Monday, 3 October 2016
The Date of Skipsea Castle Motte
Skipsea Castle is a Norman motte and bailey castle near the village of Skipsea, East Riding of Yorkshire, England. Built around 1086 by Drogo de la Beuvrière, it was designed to secure the newly conquered region, defend against any potential Danish invasion and control the trade route across the region leading to the North Sea. The motte and the bailey were separated by Skipsea Mere, an artificial lake that was linked to the sea during the medieval period via a navigable channel. The village of Skipsea grew up beside the castle church, and the fortified town of Skipsea Brough was built alongside the castle around 1160 to capitalise on the potential trade....
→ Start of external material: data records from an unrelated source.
Calculated properties

With PBEsol, we obtain for Lu4SnTe4 in C2/m a volume per atom of 29.6 A^3/atom.
Calculations on Ba2Lu2S5 in Ima2 with SevenNet-0 (machine-learned potential) yield a volume per atom of 29.9 A^3/atom.
With r²SCAN, we obtain for monoclinic Au₄Cu₅Ti in C2/m a volume per atom of 14.4 A^3/atom.
In the lab, unstrained CdSiO3 (P21/c) shows a volume of 12.62 Å³/atom (293 K, diffraction). Calculations on monoclinic CdSiO₃ (+1% [010] uniaxial strain) with r²SCAN yield a volume per atom of 12.8 A^3/atom.
Calculations on trigonal Nb₂SSeTe₂ in P3m1 (P3m1 site ordering, fraction of unlike pairs = 20%) with r²SCAN+rVV10 yield a volume per atom of 24.2 A^3/atom.
As measured, LaAgTiO4 (P4/nmm) at ambient pressure has a volume of 13.31 Å³/atom (diffraction). Calculations on LaAgTiO4 in P4/nmm (at 9 GPa) with r²SCAN yield a volume per atom of 12.6 A^3/atom.
With r²SCAN+D3(BJ)-ATM, we obtain for orthorhombic GeH₃Cl in Cmc2₁ (at 4 GPa) a volume per atom of 12.7 A^3/atom.
With r²SCAN, we obtain for tetragonal BaRbCl₃ in P4/mbm a volume per atom of 38.8 A^3/atom.
With r²SCAN, we obtain for orthorhombic MgLi₂I₄ in Imma a volume per atom of 30.5 A^3/atom.
With PET-OMat-S+D3(BJ) (machine-learned potential), we obtain for monoclinic C₁₂H₈AuN₅O₃ in C2 ((001) plane strained biaxially by +1.5%) a volume per atom of 11.4 A^3/atom.
With PBEsol, we obtain for trigonal Al₂FeV₃C₂ in P3m1 ((0001) plane strained biaxially by -2%) a volume per atom of 11.2 A^3/atom.
Calculations on rhombohedral CuSiSbS in R3m with PBEsol yield a volume per atom of 21.4 A^3/atom.
In experiments on unstrained NbB (Cmcm), the volume is 11.39 Å³/atom (diffraction). Calculations on CrB-type NbB ((010) plane strained biaxially by +3%) with PET-MAD-S 1.6 (machine-learned potential) yield a volume per atom of 12.0 A^3/atom.
Calculations on MnFe2PdNi2 in P4mm with HSE06 (remark: doubtful: it relaxed to a cell whose proportions differ from the given one's by over 8%) yield a volume per atom of 13.3 A^3/atom.
Calculations on InAl4As4Sb in R3m with PBEsol yield a volume per atom of 25.2 A^3/atom.
Calculations on Mo3WTe8 in Imm2 with LDA yield a volume per atom of 24.5 A^3/atom.
Calculations on Al4P3As in R3m with PET-OMat-S+D3(BJ) (machine-learned potential) yield a volume per atom of 20.9 A^3/atom.
Calculations on orthorhombic NiNb₂ in Fmmm with HISS yield a volume per atom of 15.2 A^3/atom.
Measurements on Lu2CaO4 (Pnma) find a volume of 13.29 Å³/atom (diffraction). With SevenNet-0 (machine-learned potential), we obtain for cubic Lu₂CaO₄ in Fd3̄m a volume per atom of 15.1 A^3/atom.
With r²SCAN+rVV10, we obtain for rhombohedral Mo₃NbSc₂ in R3̄m a volume per atom of 18.5 A^3/atom.
With PBEsol, we obtain for tetragonal SnGeO₄ in I4̄ a volume per atom of 18.7 A^3/atom.
Calculations on C10H10Fe in P21/c (at 2 GPa) with rVV10 yield a volume per atom of 8.0 A^3/atom.
With r²SCAN, we obtain for rhombohedral ZnCdSeTe in R3m a volume per atom of 28.7 A^3/atom.
In the lab, C16H22Br6F2N2Sn (P-1) shows a volume of 12.91 Å³/atom (296 K, diffraction). Calculations on triclinic C₁₆H₂₂Br₆F₂N₂Sn in P1̄ with r²SCAN+rVV10 yield a volume per atom of 12.2 A^3/atom.
Calculations on trigonal ScBaP₂O₈ in P3̄m1 with MACE-MPA-0 (machine-learned potential) yield a volume per atom of 15.7 A^3/atom.
With r²SCAN, we obtain for hexagonal Zr₃Hf₃GeSi₂ in P6̄2m ((112̄0) plane strained biaxially by +1%) a volume per atom of 19.8 A^3/atom.
Calculations on tetragonal Cu₅PO₄Te in P4/nmm with PBEsol yield a volume per atom of 12.8 A^3/atom.
With PBEsol, we obtain for tetragonal AgGdMg₂ in I4/mmm a volume per atom of 21.4 A^3/atom.
With r²SCAN, we obtain for orthorhombic Pd₂RbCs₃H₄ in Amm2 a volume per atom of 26.2 A^3/atom.
With vdW-DF-cx, we obtain for cubic AlAgNiTi in F4̄3m a volume per atom of 14.4 A^3/atom.
Calculations on BaAl2NbO6 in I-42m with r²SCAN yield a volume per atom of 10.6 A^3/atom.
Calculations on cubic LaN₂ in Fm3̄m with rSCAN yield a volume per atom of 16.5 A^3/atom.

Calculated properties

Mg3S2Se (P31m) | DFT (PBEsol) | electron band mass 0.23 m₀
monoclinic ZnN2H4Se (P21, monoclinic), on the lattice of ZnN2H4Te | DFT (PBEsol) | electron band mass 0.38 m₀
SnSi5C6 (P3m1), -3% uniaxial strain along [1-100], other dimensions held | GFN1-xTB (tight binding) | electron band mass 0.71 m₀
monoclinic Y6ZnSiN8 (Pm, monoclinic) | DFT (PBEsol) | electron band mass 0.38 m₀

The motte, constructed from sand and gravel, was deliberately built on a natural glacial mound, making it appear unusually large. It is 100 metres (330 ft) in diameter and 11 metres (36 ft) high, with a 0.25 acres (0.10 ha) of space on the top, protected around the base by a 1.5 metres (4 ft 11 in) high bank and a ditch up to 10 metres (33 ft) wide, although when first built these would have been taller and deeper than today. There was a timber keep on the motte, and possibly a stone gatehouse at the south-east corner, leading onto the earthwork causeway that crossed the mere south to link the motte with the bailey. The eastern causeway linked the motte with the church in Skipsea village....
Extending Histories: from Medieval Mottes to Prehistoric Round Mounds (‘The Round Mounds Project’ for short) is a three-year research project, funded by the Leverhulme Trust, and carried out by a team of researchers from the University of Reading and the Scottish Universities Environmental Research Centre (SUERC).
The Project, led by Dr Jim Leary, seeks to unlock the history of monumental mounds in the English landscape. Neolithic round mounds, such as Silbury Hill – the largest prehistoric mound in Europe, are among the rarest and lest well understood monuments in Britain. Recent work by Jim Leary at the medieval Marlborough Castle motte, Wiltshire, has shown it to be a Neolithic round mound which was reused in the medieval period, and raises the possibility that other castle mottes may have prehistoric origins.
And Skipsea Castle is one of the mounds he has examined, and he is excited about the date of it revealed by an extracted core from it.
Live on Radio 4 on 3rd October Jim Leary revealed it isn't a Norman Motte as it was dated to the Middle Iron Age. (Most of the other mounds he has examined are Norman). Is it a burial mound, analagous to some European ones? Of course whatever is under there is undisturbed and plans are underway to find out more.